The systematic process of measuring an AI model's performance, safety, and reliability using various metrics, benchmarks, and testing methodologies.

Artificial Intelligence

Evaluation Framework

A structured system for measuring AI model performance across multiple dimensions including accuracy, safety, fairness, robustness, and user satisfaction.

Artificial Intelligence

Evaluation Harness

A standardized testing framework for running AI models through suites of benchmarks and evaluation tasks. It ensures consistent, reproducible evaluation across models.

Artificial Intelligence

Existential Risk

The risk that advanced AI systems could pose a threat to the long-term survival or flourishing of humanity. This is the most serious concern in the AI safety research community.

AI Governance

Expert System

An early AI system that mimics human expertise in a specific domain using a knowledge base of rules and facts. Expert systems were the dominant AI approach in the 1980s.

Artificial Intelligence

Explainability

The ability to understand and articulate how an AI model reaches its decisions or predictions. Explainable AI (XAI) makes the decision-making process transparent and comprehensible to humans.

AI Governance

Explainable AI

The subfield focused on making AI decision-making processes understandable to humans.
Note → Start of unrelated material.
DFT results

Co2WTa3 [Fmm2] was studied in DFT-HSE06, where its computed band gap equals 0.0 eV. Ni2MgO3 [C2/m] was studied in DFT-r2SCAN, where its computed band gap equals 2.7 eV. Within DFT-PBEsol, NiPd4 [I4/mmm] (+2% uniaxial strain along [110]) is found to have a computed band gap of 0.0 eV. Within PBE0-1/3, MnTe [Cmc21] (+0.8% uniaxial strain along [100]) is found to have a computed band gap of 4.3 eV. Experiment gives unstrained MnTe (hexagonal, P63/mmc) an optical gap of 1.25 eV (300 K, optical absorption and reflection). Within PBE0, α-V2O5 [Pmmn] is found to have a computed band gap of 4.2 eV. In the lab, it shows an optical gap of 2.3 eV (orthorhombic layered (Pmmn), single crystal, 300 K, transmission EELS). Within rev-vdW-DF2, Li2H6PtO6 [P-3] is found to have a computed band gap of 2.8 eV. BiLaCa2O6 [C2/m] was studied in DFT-HSE06, where its computed band gap equals 3.1 eV. Within DFT-PBEsol, GaTa2C MAX phase [P63/mmc] (+2.4% biaxial strain in the (0001) plane) is found to have a computed band gap of 0.0 eV. orthorhombic CaGeO3 perovskite (-0.75% biaxial strain in the (100) plane) was studied in DFT-HSE06, where its computed band gap equals 4.0 eV. InMg7 [P-6m2] was studied in DFT-HSE06, where its computed band gap equals 0.0 eV. Within DFT-HSE06, Pb6S2Se3Te [P2/m] is found to have a computed band gap of 0.8 eV. Cu2Nb3 [I4/mmm] was studied in LAK, where its computed band gap equals 0.0 eV. delafossite CuYO2 [R-3m] (-2% uniaxial strain along [11-20]) was studied in DFT-PBEsol, where its computed band gap equals 2.6 eV. Experimentally, unstrained CuYO2 (phase not stated) has an optical gap of 3.5 eV. V2ZnN [P63/mmc] was studied in SG4, where its computed band gap equals 0.0 eV. Within r2SCAN+rVV10, Ti2MoZr6N3 [C2/m] is found to have a computed band gap of 0.0 eV. K2CsSb [Fm-3m] was studied in DFT-HSE06, where its computed band gap equals 1.6 eV. As measured, K2CsSb (Fm-3m) has a band gap of 1.0 eV. Within GW (G0W0@LDA), Mg2Si2P3Sb [C2] is found to have a computed band gap of 1.5 eV. Within HSE12s, FeSi-type RuSi is found to have a computed band gap of 0.7 eV. Measurements on it find a band gap of 0.26 eV (electrical transport). Within HSE06+D3(BJ), PbS2 [P63mc] is found to have a computed band gap of 0.8 eV. Within DFT-PBEsol, V6Pb2BaO18 [C2] is found to have a computed band gap of 2.5 eV. Within DFT-HSE06, AlCo4Nb [F-43m] is found to have a computed band gap of 0.0 eV. Ni2As [P4/nmm] was studied in r2SCAN+rVV10, where its computed band gap equals 0.0 eV. ScRbO2 [P63/mmc] (+2% uniaxial strain along [1-100]) was studied in CAM-B3LYP, where its computed band gap equals 8.2 eV. Ag2ScNaCl6 [R3] (-0.75% biaxial strain in the (0001) plane) was studied in DFT-HSE06, where its computed band gap equals 4.3 eV. Within HISS, V4Ta2C3 [P3m1] (on the lattice of Ta2Nb4C3) is found to have a computed band gap of 0.0 eV. Within revPBE0, RuGa2 [Fddd] (at 4.5 GPa) is found to have a computed band gap of 1.3 eV. When RuGa2 (Fddd) at ambient pressure is measured, the band gap is 0.42 eV (thermal gap). CuPd2Sc [P4/mmm] was studied in BEEF-vdW, where its computed band gap equals 0.0 eV. cubic ZnKF3 (at 10 GPa) was studied in DFT-r2SCAN, where its computed band gap equals 4.9 eV. InGa3Al2N6 [Pmm2] was studied in DFT-HSE06, where its computed band gap equals 2.7 eV. Zn2BiSbO6 [R-3] was studied in DFT-r2SCAN, where its computed band gap equals 2.7 eV. W3VCN3 [Pmm2] was studied in DFT (LDA), where its computed band gap equals 0.0 eV. Pb2Na2S3 [C2/m] (+1.5% uniaxial strain along [001], other dimensions held) was studied in DFT-HSE06, where its computed band gap equals 1.9 eV.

XAI techniques provide insights into why a model made a specific prediction.

AI Governance

Exploding Gradient

A training problem where gradients become extremely large during backpropagation, causing weight updates to be so drastic that the model becomes unstable and training diverges.

Machine Learning

Exploration vs Exploitation

The fundamental tradeoff in reinforcement learning between trying new actions (exploration) to discover potentially better strategies and using known good actions (exploitation) to maximize current reward.